:: Goal of the exercise ::
Answer these questions from the personal essay on being a target of curiosity.
(a) What does the narrator's daughter call the narrator from the swings?
(b) What does the narrator know moves us forward?
(c) What does Mike Huckabee want monitored for possible terrorist activity?

### Page text ###

It happens every day, and part of me has gotten used to it, I guess. Stares at the park when my daughter calls me "Daddy" from the swings. Second glances when they see that the face at the drive-thru pick-up window doesn't match the voice that ordered at the speaker. Their eyelids tightening just a bit when the male name on my credit card doesn't match the female one I made the reservation with.

In this sense, I am a target, though I'd be lying if I said I usually thought of it that way. I came to accept long ago that I will always be the subject of others' questions unasked yet still internally answered in their head. A target because I am different and obviously so.

Logically, I know most of them do not hate me. There are worse things than being a target for people's never-ending curiosity. A student and a teacher, both in spirit and in title, I know that education is what moves us forward.

Cruz does not want to be educated - and he is not alone.

Donald Trump calls Mexicans "rapists" and people applaud. Mike Huckabee wants Islamic mosques monitored for possible terrorist activity and people applaud. Spewing hate and ignorance, they prey on the weak and the powerless to feed their followers.

### Input data ###

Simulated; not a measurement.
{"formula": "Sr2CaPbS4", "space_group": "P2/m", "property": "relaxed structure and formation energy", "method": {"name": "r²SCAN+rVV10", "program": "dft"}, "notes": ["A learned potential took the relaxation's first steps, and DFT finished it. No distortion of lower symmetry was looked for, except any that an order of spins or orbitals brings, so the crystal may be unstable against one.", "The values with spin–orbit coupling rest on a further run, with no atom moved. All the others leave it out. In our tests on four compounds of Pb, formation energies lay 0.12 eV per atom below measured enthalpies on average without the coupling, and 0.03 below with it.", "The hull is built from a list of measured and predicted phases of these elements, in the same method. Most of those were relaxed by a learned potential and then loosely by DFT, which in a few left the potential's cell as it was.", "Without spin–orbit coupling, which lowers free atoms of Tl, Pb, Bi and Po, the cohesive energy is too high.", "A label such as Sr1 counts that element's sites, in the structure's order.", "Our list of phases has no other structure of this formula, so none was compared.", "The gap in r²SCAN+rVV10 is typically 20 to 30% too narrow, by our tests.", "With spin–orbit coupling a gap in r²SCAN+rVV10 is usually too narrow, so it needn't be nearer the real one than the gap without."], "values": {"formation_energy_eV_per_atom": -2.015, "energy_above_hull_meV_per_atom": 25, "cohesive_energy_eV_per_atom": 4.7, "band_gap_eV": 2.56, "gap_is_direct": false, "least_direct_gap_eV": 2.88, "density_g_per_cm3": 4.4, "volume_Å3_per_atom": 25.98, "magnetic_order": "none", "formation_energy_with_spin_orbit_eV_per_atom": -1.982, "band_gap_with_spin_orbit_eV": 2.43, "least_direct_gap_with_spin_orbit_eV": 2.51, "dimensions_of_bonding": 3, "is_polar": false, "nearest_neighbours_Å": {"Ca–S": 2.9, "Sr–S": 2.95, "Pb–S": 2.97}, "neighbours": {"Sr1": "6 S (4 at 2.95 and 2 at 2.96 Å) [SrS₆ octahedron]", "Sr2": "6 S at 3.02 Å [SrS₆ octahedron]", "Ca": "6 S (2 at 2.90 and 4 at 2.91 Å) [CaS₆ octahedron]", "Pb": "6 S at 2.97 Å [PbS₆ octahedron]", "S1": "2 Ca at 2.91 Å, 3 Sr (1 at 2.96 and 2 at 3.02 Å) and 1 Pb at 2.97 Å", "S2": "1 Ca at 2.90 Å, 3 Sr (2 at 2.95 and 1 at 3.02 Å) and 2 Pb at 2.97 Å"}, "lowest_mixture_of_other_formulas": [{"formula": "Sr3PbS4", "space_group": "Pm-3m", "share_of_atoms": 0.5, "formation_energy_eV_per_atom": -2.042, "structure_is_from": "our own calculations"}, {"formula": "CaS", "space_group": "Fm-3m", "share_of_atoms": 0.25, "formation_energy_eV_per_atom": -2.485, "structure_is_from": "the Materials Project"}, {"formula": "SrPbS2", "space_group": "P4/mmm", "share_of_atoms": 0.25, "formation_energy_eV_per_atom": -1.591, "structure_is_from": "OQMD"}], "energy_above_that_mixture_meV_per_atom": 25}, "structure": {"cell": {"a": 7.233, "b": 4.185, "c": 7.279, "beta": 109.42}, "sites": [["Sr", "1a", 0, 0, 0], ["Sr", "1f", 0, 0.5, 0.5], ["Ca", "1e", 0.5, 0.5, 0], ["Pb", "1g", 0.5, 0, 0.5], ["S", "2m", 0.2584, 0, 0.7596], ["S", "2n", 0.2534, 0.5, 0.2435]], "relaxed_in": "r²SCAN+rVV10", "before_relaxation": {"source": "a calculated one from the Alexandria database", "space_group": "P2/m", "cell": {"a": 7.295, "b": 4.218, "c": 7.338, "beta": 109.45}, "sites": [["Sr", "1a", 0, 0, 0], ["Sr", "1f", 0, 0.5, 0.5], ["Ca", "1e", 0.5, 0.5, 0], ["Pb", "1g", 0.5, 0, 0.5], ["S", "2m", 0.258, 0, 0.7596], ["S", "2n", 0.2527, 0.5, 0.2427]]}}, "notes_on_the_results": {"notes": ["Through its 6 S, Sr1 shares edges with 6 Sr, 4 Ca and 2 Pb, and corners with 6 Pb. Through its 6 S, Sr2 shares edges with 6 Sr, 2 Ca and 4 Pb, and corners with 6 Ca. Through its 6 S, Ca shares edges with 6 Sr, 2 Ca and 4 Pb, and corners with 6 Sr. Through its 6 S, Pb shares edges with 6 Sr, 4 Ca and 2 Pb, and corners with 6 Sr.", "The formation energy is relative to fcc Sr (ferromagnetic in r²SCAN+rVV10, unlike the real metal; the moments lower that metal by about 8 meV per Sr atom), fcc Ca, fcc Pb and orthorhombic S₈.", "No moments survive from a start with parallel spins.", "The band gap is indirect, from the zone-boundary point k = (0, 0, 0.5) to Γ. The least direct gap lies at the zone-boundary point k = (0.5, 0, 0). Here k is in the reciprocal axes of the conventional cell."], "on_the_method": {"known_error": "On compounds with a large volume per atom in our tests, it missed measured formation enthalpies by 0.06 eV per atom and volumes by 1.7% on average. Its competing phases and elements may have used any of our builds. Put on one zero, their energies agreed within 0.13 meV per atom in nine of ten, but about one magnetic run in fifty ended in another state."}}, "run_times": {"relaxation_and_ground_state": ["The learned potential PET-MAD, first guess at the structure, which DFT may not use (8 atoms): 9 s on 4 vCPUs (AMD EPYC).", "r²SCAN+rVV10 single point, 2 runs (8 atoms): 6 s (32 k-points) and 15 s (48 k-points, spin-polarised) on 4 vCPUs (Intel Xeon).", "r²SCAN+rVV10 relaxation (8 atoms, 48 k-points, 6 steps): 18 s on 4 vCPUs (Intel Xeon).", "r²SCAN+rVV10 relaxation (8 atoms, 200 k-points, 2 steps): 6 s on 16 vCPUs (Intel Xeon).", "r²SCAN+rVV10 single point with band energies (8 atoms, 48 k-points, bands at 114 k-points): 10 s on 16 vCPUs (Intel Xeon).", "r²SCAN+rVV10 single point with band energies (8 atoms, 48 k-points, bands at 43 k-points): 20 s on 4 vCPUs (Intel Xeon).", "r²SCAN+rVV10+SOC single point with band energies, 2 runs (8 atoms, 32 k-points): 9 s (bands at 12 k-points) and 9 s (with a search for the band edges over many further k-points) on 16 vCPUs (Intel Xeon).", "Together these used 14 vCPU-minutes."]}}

###

:: Answer to this exercise ::
(a) "Daddy"
(b) Education
(c) Islamic mosques